Sponsor: Assemblyman Albert Coutinho (D-Essex)
What it does: The bill expands eligibility for various economic development incentives administered by the New Jersey Economic Development Authority to more areas of the state. By expanding geographic boundaries and lowering eligibility thresholds for these programs, it aims to increase the ability of existing businesses in the state, including small and mid-size companies, to expand their businesses and create and retain jobs.
How it works: The legislation is designed to better match, and, in certain circumstances, surpass financial incentive packages being offered by neighboring and competing states. It does so by expanding areas of the state where businesses can qualify for certain tax credits and reduces the capital investment or employment eligibility requirements for participation in the program. It also provides for bonuses to drive development or redevelopment to “smart growth” areas in the state.
Amount of tax credits: The bill caps the maximum value of the tax credits that can be approved by the EDA at $600,000.
What is driving the bill: New Jersey’s 9.3 percent unemployment rate, which is the fifth-highest in the country. While the state’s job picture has improved in recent months, it figures to be a top issue in this fall’s gubernatorial election and legislative races. The bill also provides additional bonuses aimed at helping to rebuild tourism destinations battered by Hurricane Sandy, a priority of both the Christie administration and the Legislature.
What’s happened so far: The bill appears to be on the fast track in the Democratic-controlled Legislature. Just introduced in January, it was unanimously cleared by the Assembly Commerce and Economic Committee last month and is already up for a vote by the Assembly Budget Committee tomorrow. An identical bill is sponsored by state Sen. Raymond Lesniak (D-Union), the powerful chairman of the Senate Economic Growth Committee.
What’s not to like about the bill: It continues a trend of offering generous tax credits and other incentives to businesses to either remain in New Jersey or relocate here. A study released this week by the New Jersey Policy Perspective found that the state has awarded $2.1 billion in tax breaks to businesses since 2010, a practice that critics say has further weakened the state’s revenue base at a time when budget deficits loom large. The tax incentives have been supported by both the Legislature and Christie administration.

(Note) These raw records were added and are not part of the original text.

Relaxed surfaces of SbMn2Pd9 (P4/mmm)

Miller indices refer to the conventional cell with roughly a = 3.9 Å, c = 11.8 Å. A slab's termination, or an adsorbate's site, needn't be the most stable one. Unless it was free, the lattice is the bulk crystal's, which may come from another functional.

A (001) slab (2 Mn, 9 Pd and 1 Sb atoms, net moment 10.3 μB), relaxed in r2SCAN with the first 4 atoms held:
12
Lattice="3.9605 0 0 0 3.9605 0 0 0 23.9781" pbc="T T F"
Pd 1.98 0 10.984
Pd 0 1.98 10.984
Mn 0 0 12.871
Pd 1.98 1.98 12.909
Pd 1.98 0 7.216
Pd 0 1.98 7.216
Mn 0 0 9.054
Pd 1.98 1.98 9.089
Pd 1.98 0 14.842
Pd 0 1.98 14.842
Sb 0 0 16.722
Pd 1.98 1.98 16.886

A (001) slab (4 Mn, 18 Pd and 2 Sb atoms, net moment 20.3 μB), relaxed in r2SCAN:
24
Lattice="3.9605 0 0 0 7.921 0 0 0 25.9887" pbc="T T F"
Pd 1.98 6.03 7.262
Sb 0 7.824 7.403
Pd 0 1.997 9.094
Pd 1.98 0.047 9.191
Pd 1.98 3.963 9.185
Pd 0 5.888 9.201
Mn 0 0.025 11.112
Pd 1.98 2.002 11.056
Mn 0 3.932 11.101
Pd 1.98 5.924 11.079
Pd 0 1.978 12.999
Pd 1.98 3.957 13.01
Pd 0 5.938 12.99
Pd 1.98 7.917 12.979
Pd 1.98 1.964 14.91
Mn 0 3.985 14.877
Pd 1.98 5.963 14.933
Mn 0 7.892 14.888
Pd 1.98 0.002 16.804
Pd 0 1.927 16.788
Pd 1.98 4.007 16.798
Pd 0 5.958 16.895
Sb 0 3.863 18.586
Pd 1.98 2.069 18.726

A (113) slab (10 Mn, 45 Pd and 5 Sb atoms, net moment 50 μB), relaxed in r2SCAN:
60
Lattice="5.601 0 0 2.8005 14.4111 0 0 0 23.4563" pbc="T T F"
Pd 5.601 11.153 7.082
Pd 1.413 3.913 7.242
Pd 4.188 3.913 7.242
Pd 2.8 6.277 7.224
Pd 4.207 8.689 7.158
Pd 6.995 8.689 7.158
Sb 2.8 11.189 7.161
Pd 4.2 13.603 7.211
Pd 7.002 13.603 7.211
Mn 2.8 1.541 7.316
Pd 5.601 1.544 7.258
Mn 5.601 6.284 7.252
Mn 2.8 4.657 9.449
Pd 1.399 7.065 9.447
Pd 4.202 7.065 9.447
Pd 2.8 9.511 9.443
Sb 5.601 9.503 9.354
Pd 4.21 11.933 9.435
Pd 6.992 11.933 9.435
Pd 1.401 2.304 9.505
Pd 4.2 2.304 9.505
Pd 5.601 4.682 9.479
Mn 2.8 14.35 9.463
Pd 5.601 14.315 9.477
Pd 1.4 0.675 11.728
Pd 4.201 0.675 11.728
Mn 5.601 3.037 11.728
Pd 1.392 5.427 11.728
Pd 4.209 5.427 11.728
Sb 2.8 7.88 11.728
Pd 5.601 7.88 11.728
Pd 4.209 10.334 11.728
Pd 6.993 10.334 11.728
Pd 2.8 12.705 11.693
Mn 5.601 12.724 11.728
Pd 2.8 3.056 11.763
Mn 2.8 1.411 13.994
Pd 5.601 1.446 13.979
Pd 1.391 3.828 14.021
Pd 4.21 3.828 14.021
Pd 2.8 6.25 14.014
Pd 4.202 8.695 14.009
Pd 7 8.695 14.009
Mn 2.8 11.104 14.007
Pd 5.601 11.079 13.977
Pd 4.2 13.457 13.951
Pd 7.002 13.457 13.951
Sb 5.601 6.258 14.103
Mn 2.8 14.22 16.141
Pd 1.401 2.158 16.246
Pd 4.2 2.158 16.246
Pd 2.8 9.484 16.232
Mn 5.601 9.477 16.204
Pd 4.188 11.848 16.214
Pd 7.014 11.848 16.214
Pd 5.601 14.217 16.198
Sb 2.8 4.571 16.295
Pd 1.394 7.072 16.298
Pd 4.207 7.072 16.298
Pd 5.601 4.608 16.374

A (112) slab (10 Mn, 45 Pd and 5 Sb atoms, net moment 49.9 μB), relaxed in r2SCAN with the first 22 atoms held:
60
Lattice="5.601 0 0 0 12.9794 0 0 0 26.4794" pbc="T T F"
Pd 0 9.354 10.929
Sb 2.8 9.354 10.929
Pd 1.4 6.936 11.325
Pd 4.201 6.936 11.325
Mn 0 4.567 11.744
Pd 2.8 4.601 11.76
Pd 1.4 2.26 12.193
Pd 4.201 2.26 12.193
Pd 0 12.898 12.625
Mn 2.8 12.933 12.641
Pd 1.4 10.563 13.06
Pd 4.201 10.563 13.06
Sb 0 8.145 13.456
Pd 2.8 8.145 13.456
Pd 1.4 5.727 13.851
Pd 4.201 5.727 13.851
Pd 0 3.393 14.287
Mn 2.8 3.358 14.27
Pd 1.4 1.051 14.719
Pd 4.201 1.051 14.719
Mn 0 11.724 15.168
Pd 2.8 11.689 15.151
Pd 1.427 4.581 7.267
Pd 4.174 4.581 7.267
Pd 0 2.276 7.646
Mn 2.8 2.32 7.693
Pd 1.398 12.963 8.026
Pd 4.203 12.963 8.026
Sb 0 10.608 8.412
Pd 2.8 10.56 8.357
Pd 1.41 8.18 8.819
Pd 4.191 8.18 8.819
Pd 0 5.833 9.242
Mn 2.8 5.796 9.226
Pd 1.394 3.463 9.712
Pd 4.207 3.463 9.712
Mn 0 1.131 10.108
Pd 2.8 1.102 10.121
Pd 1.406 11.744 10.529
Pd 4.195 11.744 10.529
Pd 1.401 9.357 15.582
Pd 4.2 9.357 15.582
Pd 0 6.948 15.974
Sb 2.8 6.962 16.06
Pd 1.408 4.558 16.379
Pd 4.193 4.558 16.379
Mn 0 2.179 16.797
Pd 2.8 2.204 16.78
Pd 1.412 12.78 17.273
Pd 4.189 12.78 17.273
Mn 2.8 10.501 17.638
Pd 0 10.493 17.657
Pd 1.406 8.139 18.1
Pd 4.195 8.139 18.1
Sb 0 5.709 18.495
Pd 2.8 5.751 18.576
Pd 1.402 3.358 18.882
Pd 4.199 3.358 18.882
Mn 2.8 1.074 19.139
Pd 0 1.055 19.19

A (100) slab (6 Mn, 27 Pd and 3 Sb atoms, net moment 29.6 μB), relaxed in r2SCAN with the first 12 atoms held:
36
Lattice="3.9605 0 0 0 11.7087 0 0 0 24.1813" pbc="T T F"
Sb 0 0 11.101
Pd 1.98 2.011 11.101
Mn 0 3.967 11.101
Pd 1.98 5.854 11.101
Mn 0 7.742 11.101
Pd 1.98 9.698 11.101
Pd 1.98 0 13.081
Pd 0 2.011 13.081
Pd 1.98 3.929 13.081
Pd 0 5.854 13.081
Pd 1.98 7.78 13.081
Pd 0 9.698 13.081
Sb 0 0 7.142
Pd 1.98 1.928 7.107
Pd 1.98 9.781 7.107
Pd 1.98 5.854 7.163
Mn 0 3.969 7.265
Mn 0 7.74 7.265
Pd 1.98 0 9.124
Pd 0 1.986 9.079
Pd 1.98 3.9 9.1
Pd 0 5.854 9.136
Pd 1.98 7.809 9.1
Pd 0 9.723 9.079
Pd 1.98 2.008 15.048
Mn 0 3.947 15.048
Pd 1.98 5.854 15.019
Mn 0 7.761 15.048
Pd 1.98 9.701 15.048
Sb 0 0 15.212
Pd 0 5.854 16.941
Pd 1.98 0 17.031
Pd 0 2.043 16.979
Pd 1.98 3.955 16.955
Pd 1.98 7.754 16.955
Pd 0 9.665 16.979

A (001) slab (8 Mn, 36 Pd and 4 Sb atoms, net moment 40.8 μB), relaxed in r2SCAN:
48
Lattice="5.601 0 0 0 11.202 0 0 0 25.9887" pbc="T T F"
Pd 2.8 0.174 7.175
Pd 0 2.627 7.175
Sb 2.8 2.871 7.379
Sb 0 11.131 7.379
Pd 1.379 4.253 9.115
Pd 4.222 4.253 9.115
Pd 1.422 9.749 9.115
Pd 4.179 9.749 9.115
Pd 1.4 1.4 9.218
Pd 4.201 1.4 9.218
Pd 1.4 7.001 9.238
Pd 4.201 7.001 9.238
Pd 0 2.849 11.057
Mn 2.8 2.849 11.097
Mn 0 5.642 11.114
Pd 2.8 5.59 11.084
Pd 0 8.413 11.084
Mn 2.8 8.36 11.114
Mn 0 11.153 11.097
Pd 2.8 11.153 11.057
Pd 1.4 1.4 12.954
Pd 4.201 1.4 12.954
Pd 1.4 4.201 12.994
Pd 4.201 4.201 12.994
Pd 1.4 7.001 13.035
Pd 4.201 7.001 13.035
Pd 1.4 9.802 12.994
Pd 4.201 9.802 12.994
Mn 0 0.041 14.875
Pd 0 2.812 14.905
Mn 2.8 2.759 14.875
Mn 0 5.552 14.891
Pd 2.8 5.552 14.932
Pd 0 8.45 14.932
Mn 2.8 8.45 14.891
Pd 2.8 11.191 14.905
Pd 1.4 1.4 16.751
Pd 4.201 1.4 16.751
Pd 1.4 7.001 16.771
Pd 4.201 7.001 16.771
Pd 1.422 4.148 16.874
Pd 4.179 4.148 16.874
Pd 1.379 9.854 16.874
Pd 4.222 9.854 16.874
Sb 0 5.53 18.61
Sb 2.8 8.472 18.61
Pd 2.8 5.775 18.813
Pd 0 8.228 18.813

Why clean-energy advocates don’t like the bill: The bill also taps into a clean- energy program fund, which is financed by surcharges on customers’ electric and gas bills. The measure will allow developers to be repaid money they pay into that fund, dubbed the societal-benefits charge, and other utility taxes. Lawmakers and administrations have repeatedly diverted funds from the clean-energy program to help balance the state budget. With another $151 million proposed allocation in next year’s budget by the Christie administration, the total amount of clean-energy funds diverted will rise above $800 million, if the legislation is approved.